Picture for a moment a world without a gender gap. Though it may seem an impossibility, women have continuously proved throughout history that campaigning for equality is not only necessary, but effective. Women have made impressive strides towards equality in our world, though there is still a long way to go. Just two weeks ago Satya Nadella, CEO of the Microsoft Corporation, spoke to women at a technology conference. His message to these brilliant and hardworking women was that they ought not ask for raises, and rather let a raise come to them if they deserve it. According to the website Global InvestHER, women currently comprise 24 to 29% of the tech sector workforce. Clearly, there is much more campaigning and awareness raising that we must do.
The comment made by Nadella received immediate backlash, causing him to publicly retract his statement. The problem is that his words have not been forgotten and they echo the sentiments of many men who are leading corporations and businesses. One of the most discussed gender equality issues is that of the salaries women are offered. The National Women’s Law Center states that “American women who work full-time, year-round are paid only 78 cents for every dollar paid to their male counterparts – which means it’s important to keep pushing for new legislation that would make the workplace fair for women.”
It’s not all about money, women’s accomplishments are often slighted by focusing on more feminine details. Every award season, host after host of red carpet fashion shows ask women what designer they are wearing and from whom did they borrow their fabulous jewelry. The male attendees are asked about the projects they have been working on, how they felt about roles they have taken on and then are subsequently praised for their contribution to the industry, rather than being told that they look pretty. This year, Reese Witherspoon along with a host of female and male supporters, launched a campaign at the Oscars titled “Ask Her More.” The campaign was intended to point out the treatment of men versus women, and to encourage reporters to ask questions that matter.
The promising news is that there are a many organizations, both in the United States and internationally, that focus on the rights of women and the closing of the gender gap. The National Organization for Women (NOW) was founded in 1966 after measures such as the Equal Employment Opportunity Commission and the Civil Rights Act of 1964 failed to protect women against discrimination and unequal wages. The United Nations Entity for Gender Equality and the Empowerment of Women, commonly referred to as UN Women, became operational in 2011 in order to help empower women on a global scale and to hold the United Nations system accountable for its commitments to gender equality.

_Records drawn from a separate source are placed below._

{"formula": "Au3Ca2", "sg": "Immm, orthorhombic", "xc": "r²SCAN", "ε2^inter(3 eV)": 5.7, "ε2^inter(5 eV)": 5.2}
{"formula": "Sr4GeP4", "sg": "P42/nmc", "xc": "HSE", "calculated minimum vertical gap between the valence and conduction bands [eV]": 0.98, "calculated band gap with SOC [eV]": 0.96}
{"formula": "SrSnS2", "sg": "P21/c", "xc": "r2SCAN+rVV10", "average Bader volume of Sr [Å3]": 19.0, "average Bader volume of Sn [Å3]": 24.7, "average Bader volume of S [Å3]": 30.2}
{"formula": "AgTlSe", "sg": "Pnma, orthorhombic", "xc": "r²SCAN", "Tl 6s PDOS per atom integrated over occupied states": 1.8, "normalized first moment of the occupied Tl 6s projected density of states about the VBM [eV]": -4.99, "Tl 6p PDOS per atom integrated over occupied states": 1.2, "Ag 4d PDOS per atom integrated over occupied states": 9.8, "normalized first moment of the occupied Ag 4d projected density of states about the VBM [eV]": -3.78, "Se 4p PDOS per atom integrated over occupied states": 4.7}
{"formula": "InZn4Zr5", "sg": "P4/mmm, tetragonal", "xc": "r²SCAN", "ε2^inter(0.5 eV)": 48, "ε2^inter(0.75 eV)": 37, "ε2^inter(1 eV)": 34, "ε2^inter(1.25 eV)": 26, "ε2^inter(1.5 eV)": 26, "ε2^inter(2 eV)": 25}
{"formula": "Rh3Ca2Si5", "sg": "C2/c, monoclinic", "xc": "r²SCAN", "real part of the relative permittivity at 633 nm": 0.12, "imaginary part of the dielectric function at 633 nm": 16}
{"formula": "VZr11O24", "sg": "P1, triclinic", "xc": "r2SCAN+U", "average Bader volume of Zr [Å3]": 10.0, "average Bader volume of V [Å3]": 7.5, "average Bader volume of O [Å3]": 12.7}
{"formula": "Zn4Cu5", "sg": "I4/mmm, tetragonal", "xc": "r²SCAN", "real part of the relative permittivity at 633 nm": -14, "imaginary part of the dielectric function at 633 nm": 2.0}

Women campaigning for equality is a huge part of our history, and remains a part of our present. A recent campaign, HeForShe, urges men to stand in solidarity with women on the issue of gender equality. The HeForShe mission is beautifully stated saying that the campaign “brings together one half of humanity in support of the other half of humanity, for the benefit of all.” The campaign to end the gender gap has been taken up by not only women, but all people. With constant diligence and tenacity, perhaps we can stop the gender gap from being a part of our future.